She killed herself via “a gunshot wound to the head”, according to NBC.

Aiello’s decision came from what was called the “ripple effect of the MSD shooting”. She had been suffering from survivor’s guilt, as well as post-traumatic stress disorder (PTSD), according to her mother.

Only a day after Sydney’s funeral, sophomore Calvin Desir, 16, followed suit. Desir was found unresponsive in his home by Coral Springs Police Officer Tyler Reik. His cause of death was never revealed, although it is speculated to be a suicide. The Coral Springs Police department spoke out about the obstacles that lay ahead for the community, stating, “[The] City of Coral Springs recognizes the anxiety and suffering that continues for students, teachers and families who have experienced such violence and devastating loss. As a city, we are committed to shining a light on those who suffer in the darkness.”

Desir’s death preceded the March For Our Lives one-year anniversary, which was the following day. The March was a project founded by the Parkland survivors, as they rallied to bring awareness to gun-control in Washington D.C. One of the March’s more vocal activists, David Hogg, begged the essential question on Twitter, “How many more kids have to be taken from us as a result of suicide for the government/school district to do anything? Rip 17+2,” referring to the 17 students killed in the shooting and the two students who had committed suicide after.

Unfortunately, suicides in the wake of a mass shooting are slowly becoming more common. On December 14, 2012, Sandy Hook Elementary was attacked by a school shooter, who ultimately stole the short lives of 20 elementary-school aged children between the ages of six and seven, as well as six staff members, the shooter’s mother, and lastly, himself.

Six years later, Jeremy Richman and his wife, Jennifer Hensel, created the Avielle Foundation, named after their daughter who was killed in the Sandy Hook shooting, as a way to promote “mental health education and compassion”, as written by The New York Times. As a neuroscientist, Jeremy used the Foundation to support his research on “brain abnormalities that could be linked to violent behavior.”

Richman was found dead in the Newton, Conn., office of the Avielle Foundation, from an apparent suicide. He was 49 years old.
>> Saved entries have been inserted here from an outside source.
{"formula": "Au₄BiCa₄Sb₃", "sg": "P4̄3m, cubic", "case": "at the lattice parameters of Sr₄Au₄BiSb₃", "xc": "r2SCAN", "remark": "without LO-TO splitting", "top zone-centre optical mode [1/cm]": 165}
{"formula": "AuPdZr₄", "sg": "I422, tetragonal", "case": "at the lattice parameters of Zr₄PdCu", "xc": "PET-OMAD-S (machine-learned potential)", "remark": "without LO-TO splitting", "top zone-centre optical mode [1/cm]": 289}
{"formula": "CdCl₆Na₂Sn", "sg": "R3, rhombohedral", "xc": "PET-MAD-S 1.6 (machine-learned potential)", "remark": "without LO-TO splitting", "top zone-centre optical mode [1/cm]": 255}
{"formula": "Lu2CuAl3", "sg": "Cm", "xc": "PBEsol", "remark": "without LO-TO splitting", "top zone-centre optical mode [1/cm]": 369}
{"formula": "AlMgPdPt", "sg": "F4̄3m, cubic", "xc": "HSE06", "remark": "without LO-TO splitting", "top zone-centre optical mode [1/cm]": 313}
{"formula": "ordered In₀.₅Ga₀.₅Se", "sg": "P3m1, trigonal", "case": "P = 1 GPa", "xc": "r²SCAN+D3(BJ)", "remark": "without LO-TO splitting", "top zone-centre optical mode [1/cm]": 275}
{"formula": "Mn2AlPb", "sg": "I4mm", "xc": "HSE06", "remark": "doubtful: differences from other cells or methods may come from unequal k-meshes, smearings or other settings; without LO-TO splitting", "top zone-centre optical mode [1/cm]": 393}
{"formula": "NaAgCdSiTe4", "sg": "I-4", "case": "on the lattice of NaAgZnSiTe4", "xc": "HSE06", "remark": "without LO-TO splitting", "top zone-centre optical mode [1/cm]": 376}
{"formula": "A15 IrMo₃", "case": "uniaxially strained by +2% along [111], zero transverse strain", "xc": "PBEsol", "remark": "without LO-TO splitting", "top zone-centre optical mode [1/cm]": 270}
{"formula": "ordered CuIn₀.₅Ga₀.₅S₂", "sg": "I4̄, tetragonal", "case": "uniaxially strained by +1.5% along [110], zero transverse strain", "xc": "PBEsol", "remark": "without LO-TO splitting", "top zone-centre optical mode [1/cm]": 332}
{"formula": "CuO", "sg": "P42/mmc", "case": "-0.8% uniaxial strain along [100]", "xc": "PET-MAD-S 1.6 (machine-learned potential)", "remark": "without LO-TO splitting", "top zone-centre optical mode [1/cm]": 544, "experiment": "unstrained CuO (monoclinic tenorite, C2/c): highest zone-centre phonon = 633.5 cm⁻¹ (powder, in situ Raman)"}
{"formula": "Cu₂HfP₂", "sg": "P3̄m1, trigonal", "case": "P = 4 GPa", "xc": "HSE06", "remark": "without LO-TO splitting", "top zone-centre optical mode [1/cm]": 366}
{"formula": "ordered ZnS₀.₈Te₀.₂", "sg": "P3m1, trigonal", "case": "uniaxial strain ε = -2% along [11̄00]", "xc": "PBEsol", "remark": "without LO-TO splitting", "top zone-centre optical mode [1/cm]": 338}
{"formula": "CrB-type yttrium monosilicide", "sg": "Cmcm, orthorhombic", "case": "uniaxial strain ε = -3% along [010]", "xc": "PBEsol", "remark": "without LO-TO splitting", "top zone-centre optical mode [1/cm]": 362}
{"formula": "δ-Al₃Pd₂", "case": "(112̄0) plane strained biaxially by -1%", "xc": "HSE06", "remark": "without LO-TO splitting", "top zone-centre optical mode [1/cm]": 348}
{"formula": "GeS₃Se₇Zr₄", "sg": "P3m1, trigonal", "case": "at the lattice parameters of HfZr₄S₃Se₇", "xc": "r²SCAN+D3(BJ)", "remark": "without LO-TO splitting", "top zone-centre optical mode [1/cm]": 323}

“Tragically, his death speaks to how insidious and formidable a challenge brain health can be and how critical it is for all of us to seek help for ourselves, our loved ones and anyone who we suspect may be in need,” the Foundation issued in a public statement. Richman reportedly left a note, although the police department did not disclose its contents. He is survived by his wife and two children, Imogen and Owen. There are an abundance of resources available 24/7 for those in need of help, including, but not limited to: National Suicide Prevention Lifeline at 1-800-273-8255 (TALK), or you can text TALK to 741741 for 24/7, anonymous, free counseling from the Crisis Text Line, or go to http://suicidehotlines.com/national.html.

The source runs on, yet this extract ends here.